Maybe you didn't grow up with the Transformers in particular, but most kids at least had something like them: that one special set of toys perfect for those imaginative days spent alone in your room. You'd hold the good guy in one hand, his arch-nemesis in the other, and stage a conflict so epic that by the time you were done, you'd transformed tissue boxes into fortresses, tied up the villain's minions with a shoelace, and maybe, if things had gotten really serious, even pulled the arm from one of your favorite figures just to reinforce how close he'd come to certain doom. Transformers: Fall of Cybertron is exactly that afternoon: every story your action figures ever lived, visualized and packaged within a videogame.
Countless other games have grown from beloved toys and popular franchises, but few have tackled their subject matter with the sense of import that Fall of Cybertron seems to achieve with nearly each minute of play. Political dissention has stricken both sides of a brutal civil war, giant robots of both factions are dying in the streets, and somehow, as if by magic, we actually care about all of it. That sense of involvement is all the more impressive considering the story's twelve protagonists, all of whom players control during different parts of the campaign.
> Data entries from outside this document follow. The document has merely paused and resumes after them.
O 5.164 9.482 15.295
O -0.189 14.775 15.325
O -5.786 13.81 15.359
O 5.21 13.811 15.365
O -2.785 9.145 15.594
O 8.215 9.152 15.617
O -2.598 5.183 15.77
O -7.992 10.745 15.796
O 3.027 10.766 15.798
O -2.59 16.166 15.787
Al -2.812 7.272 15.856
Al -2.807 18.272 15.882
O 2.376 3.165 15.996
O 2.382 14.164 16.002
Al -8.83 12.309 16.051
Al 2.168 12.314 16.054
O -1.038 7.052 16.182
O -1.036 18.051 16.194
Al -1.69 10.376 16.324
Al 9.317 10.389 16.339
O -1.389 12.169 16.287
O 9.626 12.186 16.306
Al -0.784 5.156 16.414
Al -0.78 16.14 16.418
Al 0.039 8.427 16.481
Al 0.038 19.429 16.494
O -6.694 7.35 16.678
O 4.308 7.349 16.683
Al 2.238 6.229 16.808
Al 2.247 17.229 16.809
O -5.16 15.851 16.863
O 5.839 15.856 16.863
Al -6.686 10.291 17.004
Al 4.324 10.299 17.013
O 1.605 7.899 17.145
Al -5.525 13.402 17.129
Al 5.483 13.406 17.135
O -5.76 11.736 17.221
O 5.256 11.739 17.247
O 1.604 18.896 17.156
Al -3.375 4.609 17.3
O 0.693 5.472 17.328
O -3.771 13.795 17.339
O 7.233 13.811 17.335
Al -3.379 15.587 17.3
O 0.703 16.461 17.321
O -3.664 7.138 17.454
Al -2.509 12.599 17.54
O -3.668 18.149 17.466
O -0.643 9.687 17.607
O -3.003 10.922 17.586
O 8.003 10.943 17.593
Al 8.495 12.621 17.551
O -0.643 20.691 17.62
Al 2.525 3.363 17.786
Al -5.393 7.62 17.806
Al 5.605 7.628 17.812
O -8.551 12.526 17.76
O 2.462 12.529 17.763
Al 2.535 14.367 17.789
O -1.442 4.312 17.896
O 3.174 5.16 17.874
O -1.423 15.284 17.896
O 3.185 16.16 17.878
O -5.476 9.343 18.021
O 5.531 9.349 18.041
O -8.061 10.067 18.231
O 2.94 10.065 18.225
Al 4.884 4.967 18.431
O -6.614 14.155 18.39
O 4.399 14.159 18.407
Al 4.895 15.968 18.44
Al 2.086 8.65 18.68
Al -4.095 10.187 18.712
Al 6.915 10.202 18.719
Al 2.087 19.651 18.69
O 1.145 3.53 18.939
O 1.161 14.528 18.942
Al 0.125 5.03 19.004
O -3.409 5.067 19.034
Al 0.132 16.021 18.996
O -3.393 16.061 19.023
O -1.869 2.017 19.115
O -1.844 12.982 19.096
O -5.692 6.572 19.163
O 5.298 6.572 19.156
Al -3.015 6.894 19.229
Al -0.31 10.356 19.227
Al -3 17.888 19.214
Al -0.31 21.359 19.241
O -1.274 6.713 19.348
Al -8.33 11.519 19.279
Al 2.672 11.517 19.275
O -1.258 17.693 19.304
O -3.339 8.777 19.491
O 7.7 8.799 19.483
Al -2.169 14.777 19.545
Al -2.185 3.8 19.565
O -10.161 11.625 19.601
O 0.841 11.621 19.593
O 0.626 8.928 19.652
O 0.622 19.928 19.66
O 1.127 6.228 19.919
O 1.14 17.223 19.905
O -7.959 7.964 19.964
O 3.039 7.955 19.952
O -4.293 11.41 20.047
O 6.714 11.427 20.066
Al 0.974 2.322 20.223
Al 0.975 13.317 20.219
O -5.663 15.437 20.24
Al -0.074 7.459 20.349
O -1.612 10.681 20.329
O 9.393 10.729 20.339
O -8.27 13.032 20.293
O 2.736 13.025 20.3
O 5.345 15.435 20.268
Al -0.076 18.442 20.319
Al -7.044 14.241 20.432
Al 3.956 14.244 20.438
O -0.731 4.156 20.548
O -7.217 10.696 20.548
O 3.784 10.686 20.539
Al -2.725 12.231 20.486
Al 8.277 12.257 20.52
O -0.722 15.136 20.54
Al 2.673 6.365 20.782
O -3.188 13.988 20.771
O 7.822 14.011 20.827
Al 2.677 17.369 20.784
O -3.729 17.923 20.939
Al -5.305 6.085 20.993
Al 5.698 6.088 20.971
O -3.732 6.916 20.974
O 2.991 4.606 21.139
Al -7.025 8.941 21.149
Al 3.983 8.925 21.131
O 2.993 15.608 21.146
Al -3.776 8.651 21.201
Al 7.24 8.652 21.181
Al -5.689 11.327 21.243
Al 5.31 11.303 21.239
O -5.33 9.383 21.446
O 5.678 9.377 21.424
O -5.925 13.25 21.409
O 5.067 13.258 21.446
Al -4.6 14.489 21.585
Al 6.399 14.491 21.633
O -6.667 7.016 21.717
O 4.337 7.02 21.708
O 0.557 2.446 21.973
O -0.278 7.819 22.022
O 0.55 13.422 21.965
O -0.345 18.749 21.982
Al -1.525 10.481 22.078
Al 9.485 10.51 22.08
O -2.454 11.973 22.236
O 8.557 11.998 22.284
Al -0.611 3.889 22.399
O -4.638 5.084 22.423
O 1.961 6.478 22.431
O 8.267 9.298 22.446
Al -0.613 14.864 22.393
O -4.638 16.088 22.378
O 1.953 17.485 22.428
O -2.738 9.269 22.472
O -1.607 5.445 22.766
O -7.79 9.071 22.819
O 3.209 9.069 22.801
O 0.025 10.62 22.752
O -1.619 16.399 22.765
O 0.017 21.543 22.774
Al 2.559 4.721 22.921
Al 2.551 15.724 22.926
O -5.681 11.403 23.03
O 5.268 11.377 23.022
O -4.272 13.76 23.214
O 2.986 13.995 23.249
Al 1.598 1.931 23.338
Al 1.569 12.891 23.336
O 6.7 13.719 23.284
O -7.971 14.007 23.259

Relaxed structures from a DFT study of these cases:
- the reaction Al(hfac)2* + F* + Hhfac(g) → Al(hfac)3* + HF(g) at a top Al atom (originally bonded to 2 O and 2 F) on amorphous Al2O3 with 7.2 F per nm²
- the reaction Al(hfac)3* → Al vacancy + Al(hfac)3(g) at a top Al atom (originally bonded to 2 O and 2 F) on amorphous Al2O3 with 7.2 F per nm²
- the reaction Al* + 3 F* → Al vacancy + AlF3(g) at a top Al atom (originally bonded to 2 O and 2 F) on amorphous Al2O3 with 7.2 F per nm²
- the reaction Al* + 3 F* + 3 Hhfac(g) → Al vacancy + Al(hfac)3(g) + 3 HF(g) at a top Al atom (originally bonded to 2 O and 2 F) on amorphous Al2O3 with 7.2 F per nm²
- a top Al atom (originally bonded to 2 O and 2 F) carrying 2 hfac (the surface has 2 F fewer) on amorphous Al2O3 with 7.2 F per nm²
- a top Al atom (originally bonded to 2 O and 2 F) carrying 3 hfac (the surface has 3 F fewer) on amorphous Al2O3 with 7.2 F per nm²

They can include metastable forms and reference structures, such as a clean host or a free molecule. Learned potentials proposed many of the starting structures, and made any amorphous part.

A slab (Al36C15F23H9O59), relaxed in r2SCAN+rVV10 with the first 52 atoms held:
142
Lattice="10.3634 0 0 -0.0736 10.699 0 0 0 30" pbc="T T F"
H 0.559 4.656 6
H 9.607 0.713 6.199
H 5.632 10.403 6.731
O 0.467 5.129 6.829
O 9.748 10.666 6.761
H 9.216 6.821 7.071
O 5.081 10.394 7.52
H 5.85 3.325 7.611
H 1.074 0.032 7.696
O 8.667 6.339 7.703
O 9.895 2.857 7.856
O 7.309 9.059 7.923
O 7.394 1.112 8.008
O 5.21 2.731 8.013
O 2.407 3.369 8.13
Al 9.449 4.684 8.081
Al 1.776 5.05 8.104
O 2.843 6.349 8.106
Al 8.641 10.293 8.097
O 1.708 0.529 8.281
Al 1.059 2.227 8.485
Al 5.694 1.061 8.626
O 7.882 4.029 8.639
O 9.609 8.793 8.656
Al 8.473 2.212 8.85
Al 5.698 9.097 8.78
Al 8.071 7.672 8.858
O 3.776 9.044 9.201
Al 3.864 3.176 9.336
O 0.419 4.942 9.326
O 9.387 0.712 9.424
Al 3.141 7.388 9.432
O 4.031 1.361 9.509
O 6.329 7.542 9.528
Al 2.936 10.63 9.5
O 5.972 10.427 9.972
Al 6.879 4.149 10.114
O 0.801 2.328 10.245
O 5.134 4.168 10.174
Al 10.305 8.272 10.16
O 1.593 7.613 10.329
O 9.011 7.104 10.36
O 7.605 2.534 10.503
O 2.728 4.054 10.619
Al 0.226 0.58 10.739
O 4.096 6.629 10.674
Al 0.954 4.024 10.781
O 1.936 10.629 10.955
O 7.274 5.504 11.122
Al 5.875 6.843 11.183
O 9.971 9.604 11.252
Al 4.009 4.947 11.604
Al 5.915 10.054 11.642
Al 8.881 5.905 11.674
O 10.005 4.496 11.878
Al 1.961 7.31 12.019
Al 8.134 1.845 12.084
O 6.387 8.397 12.164
O 9.826 1.235 12.296
O 2.364 5.719 12.41
O 6.99 0.552 12.512
O 5.279 5.857 12.577
O 4.459 10.598 12.592
O 0.298 7.486 12.663
Al 2.618 10.399 12.703
Al 10.029 9.174 12.918
O 2.823 8.522 12.973
O 3.741 3.965 13.189
O 7.911 3.09 13.285
O 8.67 5.874 13.49
O 0.93 10.177 13.548
O 2.483 1.35 13.595
Al 9.602 4.206 13.721
Al 0.609 1.196 13.849
Al 5.759 0.435 13.864
Al 7.031 8.494 13.939
Al 2.389 5.004 14.047
O 8.809 8.536 13.959
Al 3.665 2.536 14.125
O 0.083 2.792 14.321
Al 5.204 5.875 14.29
Al 10.081 6.882 14.305
O 0.659 5.331 14.374
O 5.345 2.031 14.462
Al 2.841 7.959 14.66
O 6.245 9.797 14.707
Al 6.954 3.054 14.804
O 3.517 6.316 14.791
O 6.523 7.015 14.76
O 6.179 4.625 15.087
Al 7.713 5.689 15.119
F 1.147 7.784 15.145
F 2.729 3.541 15.28
O 8.633 4.167 15.406
F 3.508 9.195 15.523
F 10.283 0.879 15.592
F 9.07 6.693 15.789
O 7.751 1.914 15.948
Al 9.488 2.556 15.888
O 0.375 3.459 16.915
F 2.794 0.582 16.958
O 5.47 0.83 17.205
O 7.686 10.138 17.285
F 2.256 5.238 17.361
C 4.869 10.418 17.525
Al 7.276 1.225 17.556
F 7.208 6.816 17.592
C 6.931 9.197 17.633
C 5.539 9.226 17.738
C 3.382 10.555 17.868
O 9.138 1.617 18.021
C 1.041 3.272 17.956
F 3.379 3.474 17.976
F 8.965 8.025 18.015
H 4.999 8.343 18.047
F 2.75 9.399 18.049
O 6.742 2.941 18.243
C 2.255 4.191 18.173
C 7.656 7.958 18.169
F 5.336 5.284 18.421
C 10.04 1.537 18.918
C 0.816 2.314 18.939
F 3.38 0.537 19.039
C 6.102 3.209 19.3
O 6.958 0.572 19.366
F 2.283 4.639 19.438
C 5.819 4.696 19.517
F 7.392 7.866 19.484
H 1.519 2.213 19.748
F 6.98 5.283 19.848
F 9.258 10.12 19.76
C 9.861 0.583 20.113
C 6.232 1.041 20.275
C 5.739 2.336 20.317
F 4.954 4.914 20.515
F 0.677 0.332 20.699
F 5.014 9.791 20.921
F 9.077 1.172 21.036
H 5.157 2.683 21.154
C 5.902 0.047 21.399
F 6.931 10.153 21.855
F 5.283 0.639 22.428

A slab (Al36C15F23H9O59), relaxed in r2SCAN+rVV10 with the first 52 atoms held:
142
Lattice="10.3634 0 0 -0.0736 10.699 0 0 0 30" pbc="T T F"
H 0.559 4.656 6
H 9.607 0.713 6.199
H 5.632 10.403 6.731
O 0.467 5.129 6.829
O 9.748 10.666 6.761
H 9.216 6.821 7.071
O 5.081 10.394 7.52
H 5.85 3.325 7.611
H 1.074 0.032 7.696
O 8.667 6.339 7.703
O 9.895 2.857 7.856
O 7.309 9.059 7.923
O 7.394 1.112 8.008
O 5.21 2.731 8.013
O 2.407 3.369 8.13
Al 9.449 4.684 8.081
Al 1.776 5.05 8.104
O 2.843 6.349 8.106
Al 8.641 10.293 8.097
O 1.708 0.529 8.281
Al 1.059 2.227 8.485
Al 5.694 1.061 8.626
O 7.882 4.029 8.639
O 9.609 8.793 8.656
Al 8.473 2.212 8.85
Al 5.698 9.097 8.78
Al 8.071 7.672 8.858
O 3.776 9.044 9.201
Al 3.864 3.176 9.336
O 0.419 4.942 9.326
O 9.387 0.712 9.424
Al 3.141 7.388 9.432
O 4.031 1.361 9.509
O 6.329 7.542 9.528
Al 2.936 10.63 9.5
O 5.972 10.427 9.972
Al 6.879 4.149 10.114
O 0.801 2.328 10.245
O 5.134 4.168 10.174
Al 10.305 8.272 10.16
O 1.593 7.613 10.329
O 9.011 7.104 10.36
O 7.605 2.534 10.503
O 2.728 4.054 10.619
Al 0.226 0.58 10.739
O 4.096 6.629 10.674
Al 0.954 4.024 10.781
O 1.936 10.629 10.955
O 7.274 5.504 11.122
Al 5.875 6.843 11.183
O 9.971 9.604 11.252
Al 4.009 4.947 11.604
Al 5.915 10.054 11.642
Al 8.881 5.905 11.673
O 10.005 4.496 11.878
Al 1.962 7.311 12.019
Al 8.133 1.845 12.084
O 6.387 8.397 12.164
O 9.826 1.235 12.296
O 2.365 5.72 12.41
O 6.99 0.551 12.512
O 5.279 5.857 12.577
O 4.459 10.598 12.592
O 0.299 7.487 12.663
Al 2.618 10.399 12.704
Al 10.029 9.174 12.918
O 2.823 8.523 12.972
O 3.739 3.965 13.191
O 7.91 3.088 13.285
O 8.671 5.875 13.488
O 0.93 10.177 13.548
O 2.482 1.35 13.596
Al 9.604 4.208 13.72
Al 0.608 1.197 13.848
Al 5.759 0.434 13.864
Al 7.032 8.495 13.939
Al 2.39 5.006 14.047
O 8.81 8.536 13.959
Al 3.664 2.537 14.128
O 0.085 2.793 14.319
Al 5.204 5.877 14.291
Al 10.082 6.883 14.305
O 0.66 5.332 14.374
O 5.344 2.03 14.462
Al 2.841 7.962 14.659
O 6.248 9.798 14.709
Al 6.95 3.053 14.802
O 3.518 6.319 14.792
O 6.524 7.015 14.76
O 6.179 4.626 15.085
Al 7.713 5.689 15.117
F 1.148 7.785 15.145
F 2.733 3.539 15.286
O 8.634 4.168 15.403
F 3.507 9.205 15.515
F 10.276 0.881 15.591
F 9.071 6.692 15.788
Al 9.483 2.557 15.882
O 7.747 1.916 15.95
O 0.36 3.451 16.922
F 2.784 0.564 16.994
O 5.459 0.82 17.205
O 7.689 10.153 17.301
F 2.234 5.234 17.359
C 4.87 10.402 17.526
Al 7.263 1.234 17.561
F 7.239 6.824 17.599
C 6.942 9.201 17.64
C 5.55 9.215 17.735
C 3.384 10.521 17.881
O 9.115 1.625 18.044
C 1.023 3.269 17.966
F 3.358 3.487 18.017
F 8.99 8.049 18.004
H 5.017 8.327 18.041
F 2.761 9.357 18.043
O 6.725 2.953 18.225
C 2.226 4.199 18.187
C 7.683 7.969 18.171
F 5.335 5.304 18.357
C 10.017 1.544 18.938
C 0.798 2.314 18.952
F 3.385 0.477 19.07
C 6.064 3.23 19.267
O 6.918 0.592 19.377
F 2.231 4.668 19.445
C 5.786 4.72 19.469
F 7.433 7.875 19.488
H 1.501 2.218 19.763
F 6.943 5.299 19.826
F 9.22 10.141 19.803
C 9.826 0.607 20.144
C 6.16 1.067 20.258
C 5.671 2.364 20.278
F 4.898 4.951 20.442
F 0.635 0.358 20.743
F 5.181 9.679 20.873
F 9.036 1.21 21.052
H 5.061 2.716 21.092
C 5.803 0.089 21.387
F 6.821 10.43 22.068
F 4.927 0.622 22.249

A slab (Al36C15F23H9O59), relaxed in r2SCAN+rVV10 with the first 52 atoms held:
142
Lattice="10.3634 0 0 -0.0736 10.699 0 0 0 30" pbc="T T F"
H 0.559 4.656 6
H 9.607 0.713 6.199
H 5.632 10.403 6.731
O 0.467 5.129 6.829
O 9.748 10.666 6.761
H 9.216 6.821 7.071
O 5.081 10.394 7.52
H 5.85 3.325 7.611
H 1.074 0.032 7.696
O 8.667 6.339 7.703
O 9.895 2.857 7.856
O 7.309 9.059 7.923
O 7.394 1.112 8.008
O 5.21 2.731 8.013
O 2.407 3.369 8.13
Al 9.449 4.684 8.081
Al 1.776 5.05 8.104
O 2.843 6.349 8.106
Al 8.641 10.293 8.097
O 1.708 0.529 8.281
Al 1.059 2.227 8.485
Al 5.694 1.061 8.626
O 7.882 4.029 8.639
O 9.609 8.793 8.656
Al 8.473 2.212 8.85
Al 5.698 9.097 8.78
Al 8.071 7.672 8.858
O 3.776 9.044 9.201
Al 3.864 3.176 9.336
O 0.419 4.942 9.326
O 9.387 0.712 9.424
Al 3.141 7.388 9.432
O 4.031 1.361 9.509
O 6.329 7.542 9.528
Al 2.936 10.63 9.5
O 5.972 10.427 9.972
Al 6.879 4.149 10.114
O 0.801 2.328 10.245
O 5.134 4.168 10.174
Al 10.305 8.272 10.16
O 1.593 7.613 10.329
O 9.011 7.104 10.36
O 7.605 2.534 10.503
O 2.728 4.054 10.619
Al 0.226 0.58 10.739
O 4.096 6.629 10.674
Al 0.954 4.024 10.781
O 1.936 10.629 10.955
O 7.274 5.504 11.122
Al 5.875 6.843 11.183
O 9.971 9.604 11.252
Al 4.009 4.947 11.604
Al 5.916 10.054 11.64
Al 8.881 5.907 11.675
O 10.005 4.498 11.879
Al 1.961 7.311 12.021
Al 8.134 1.845 12.085
O 6.388 8.397 12.157
O 9.827 1.238 12.295
O 2.362 5.718 12.412
O 6.991 0.55 12.512
O 5.279 5.853 12.573
O 4.459 10.601 12.586
O 0.298 7.488 12.665
Al 2.621 10.4 12.702
Al 10.031 9.175 12.918
O 2.826 8.523 12.975
O 3.745 3.972 13.201
O 7.914 3.082 13.294
O 8.671 5.874 13.492
O 0.935 10.18 13.539
O 2.49 1.355 13.594
Al 9.606 4.211 13.722
Al 0.617 1.201 13.839
Al 5.756 0.436 13.859
Al 7.028 8.493 13.931
O 8.807 8.539 13.957
Al 3.667 2.543 14.139
Al 2.387 5.011 14.054
O 0.1 2.801 14.315
Al 5.2 5.865 14.286
Al 10.074 6.888 14.311
O 0.657 5.338 14.381
O 5.35 2.029 14.471
O 6.52 7.009 14.735
Al 2.835 7.968 14.665
O 6.228 9.79 14.699
Al 6.965 3.047 14.822
O 3.517 6.325 14.794
O 6.179 4.62 15.094
Al 7.708 5.689 15.121
F 1.138 7.788 15.147
F 2.73 3.553 15.292
O 8.635 4.165 15.405
F 3.452 9.224 15.54
F 10.29 0.873 15.565
F 9.055 6.7 15.798
Al 9.505 2.554 15.874
O 7.779 1.903 15.964
F 2.827 0.803 16.894
O 0.349 3.43 16.951
O 5.517 0.908 17.224
O 7.629 10.04 17.256
F 2.102 5.308 17.418
F 6.958 6.773 17.449
C 4.835 10.529 17.513
Al 7.342 1.159 17.565
C 6.801 9.161 17.602
C 5.415 9.291 17.704
C 3.435 0.066 17.839
O 9.21 1.46 18.008
C 1 3.281 18.01
F 3.335 3.621 18.016
H 4.812 8.447 18.002
F 2.652 9.66 18.046
F 8.716 7.848 18.139
C 7.398 7.857 18.142
C 2.172 4.259 18.228
O 6.967 2.862 18.359
C 10.091 1.444 18.923
F 5.522 5.231 18.932
F 3.398 0.786 18.986
C 0.796 2.317 18.992
O 7.008 0.441 19.366
F 6.974 7.714 19.41
C 6.488 3.153 19.493
F 2.183 4.703 19.496
F 7.621 5.179 19.544
F 9.371 9.978 19.672
H 1.482 2.256 19.821
C 6.405 4.654 19.755
C 9.972 0.426 20.072
C 6.415 0.938 20.352
C 6.106 2.283 20.504
F 0.81 0.168 20.604
F 6.042 4.945 21.009
F 4.932 9.877 20.996
F 9.206 0.946 21.055
H 5.668 2.657 21.414
C 5.958 10.625 21.439
F 6.973 9.808 21.718
F 5.645 0.524 22.573

A slab (Al36C15F23H9O59), relaxed in r2SCAN+rVV10 with the first 52 atoms held:
142
Lattice="10.3634 0 0 -0.0736 10.699 0 0 0 30" pbc="T T F"
H 0.559 4.656 6
H 9.607 0.713 6.199
H 5.632 10.403 6.731
O 0.467 5.129 6.829
O 9.748 10.666 6.761
H 9.216 6.821 7.071
O 5.081 10.394 7.52
H 5.85 3.325 7.611
H 1.074 0.032 7.696
O 8.667 6.339 7.703
O 9.895 2.857 7.856
O 7.309 9.059 7.923
O 7.394 1.112 8.008
O 5.21 2.731 8.013
O 2.407 3.369 8.13
Al 9.449 4.684 8.081
Al 1.776 5.05 8.104
O 2.843 6.349 8.106
Al 8.641 10.293 8.097
O 1.708 0.529 8.281
Al 1.059 2.227 8.485
Al 5.694 1.061 8.626
O 7.882 4.029 8.639
O 9.609 8.793 8.656
Al 8.473 2.212 8.85
Al 5.698 9.097 8.78
Al 8.071 7.672 8.858
O 3.776 9.044 9.201
Al 3.864 3.176 9.336
O 0.419 4.942 9.326
O 9.387 0.712 9.424
Al 3.141 7.388 9.432
O 4.031 1.361 9.509
O 6.329 7.542 9.528
Al 2.936 10.63 9.5
O 5.972 10.427 9.972
Al 6.879 4.149 10.114
O 0.801 2.328 10.245
O 5.134 4.168 10.174
Al 10.305 8.272 10.16
O 1.593 7.613 10.329
O 9.011 7.104 10.36
O 7.605 2.534 10.503
O 2.728 4.054 10.619
Al 0.226 0.58 10.739
O 4.096 6.629 10.674
Al 0.954 4.024 10.781
O 1.936 10.629 10.955
O 7.274 5.504 11.122
Al 5.875 6.843 11.183
O 9.971 9.604 11.252
Al 4.009 4.947 11.604
Al 5.921 10.051 11.644
Al 8.882 5.906 11.671
O 10.007 4.501 11.874
Al 1.956 7.312 12.025
Al 8.143 1.836 12.072
O 6.393 8.395 12.174
O 9.836 1.235 12.298
O 2.355 5.718 12.409
O 6.999 0.546 12.519
O 5.272 5.866 12.572
O 4.468 10.586 12.601
O 0.292 7.485 12.667
Al 2.623 10.394 12.704
Al 10.026 9.172 12.921
O 2.82 8.518 12.994
O 7.93 3.113 13.233
O 3.731 3.967 13.19
O 8.66 5.872 13.487
O 0.933 10.175 13.542
O 2.494 1.348 13.596
Al 9.586 4.192 13.704
Al 5.771 0.426 13.877
Al 0.629 1.199 13.851
Al 2.372 5 14.046
Al 7.027 8.486 13.96
O 8.81 8.527 13.973
Al 3.669 2.541 14.131
O 0.088 2.795 14.325
Al 5.183 5.873 14.281
Al 10.062 6.881 14.315
O 0.64 5.328 14.374
O 5.345 2.024 14.458
Al 2.829 7.95 14.683
O 6.251 9.792 14.735
Al 6.977 3.044 14.753
O 3.498 6.302 14.798
O 6.504 7.007 14.782
O 6.172 4.602 14.995
Al 7.689 5.666 15.085
F 1.129 7.781 15.157
F 2.725 3.544 15.292
O 8.581 4.129 15.391
F 0.041 0.891 15.604
F 3.53 9.134 15.59
O 7.794 1.799 15.771
F 9.032 6.664 15.803
Al 9.51 2.539 15.891
O 0.233 3.755 16.9
F 2.847 0.445 17.11
O 5.512 0.739 17.206
Al 7.307 1.25 17.408
F 5.271 5.415 17.417
O 7.774 10.161 17.427
C 4.959 10.351 17.648
O 6.578 3.054 17.702
F 1.71 5.883 17.651
O 9.218 1.719 17.772
C 7.06 9.215 17.848
F 3.723 3.99 17.92
F 7.356 6.838 17.895
C 5.674 9.21 17.978
C 3.472 10.438 18
C 0.651 3.782 18.069
F 9.124 8.085 18.099
F 2.91 9.246 18.177
C 4.861 4.574 18.357
C 7.84 8.003 18.381
H 5.164 8.336 18.355
C 1.084 5.164 18.577
F 0.451 10.188 18.578
C 10.124 1.662 18.697
C 5.848 3.44 18.657
F 10.319 5.808 18.924
C 0.633 2.686 18.954
F 3.46 0.407 19.181
O 7.107 1.036 19.315
C 10.335 0.339 19.45
F 4.573 5.289 19.452
F 1.854 5.083 19.668
F 7.697 7.945 19.719
H 1.283 2.659 19.812
C 5.754 2.866 19.917
F 9.165 10.476 19.941
C 6.419 1.669 20.151
F 0.826 0.509 20.47
H 5.138 3.311 20.682
C 6.261 1.019 21.536
F 7.093 -0.001 21.702
F 5.004 0.571 21.687
F 6.49 1.921 22.506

At first, the game's insistence at moving you among warriors on opposing sides of a major conflict (sometimes during a single battle) feels odd; watching the same bright red Autobots you risked your life to save just minutes prior suddenly become ash against your rocket launcher feels like a betrayal. Yet, the more times it happens, the more you realize that the game is about more than any one hero or villain's journey, and instead concerns a story larger than any of them alone. And much like that kid with his toys, it's your responsibility to play out both sides of the fight if you want it told.
Most characters you'll control are similar - third-person gunners able to draw from the same armory of unique weapons you've accumulated throughout the game - but stand apart in both the vehicle they're able to transform into at will, and a single distinctive skill, such as the ability to cloak or command an artillery strike. Some Transformers, such as Grimlock, the fire-breathing, sword-and-shield-swinging T-Rex, break that mold entirely, forgoing ranged combat for sections of simplistic, yet welcome melee-focused fighting.
While the roster is large, for the most part, you won't be able to select which character you'd like to play, as each level is individually designed to work with a specific Transformer's special talents. But what you trade for that choice, the environments make up for with a density of lore and detail only available to a carefully-constructed linear experience. Each chapter is wonderfully different, taking you from the depths of an underground research facility to the edge of space itself, with each map focused on a slightly new twist of the game's basic shooting formula. As locations and characters change, so does the tone. When you're Optimus, you'll risk your life to save your comrades, lead the troops, and hear other Autobots regain hope as you run past them on the battlefield. When you're Megatron, you'll encourage torture, punish mercy, and hear those same Autobots lamenting your arrival and their own imminent demise.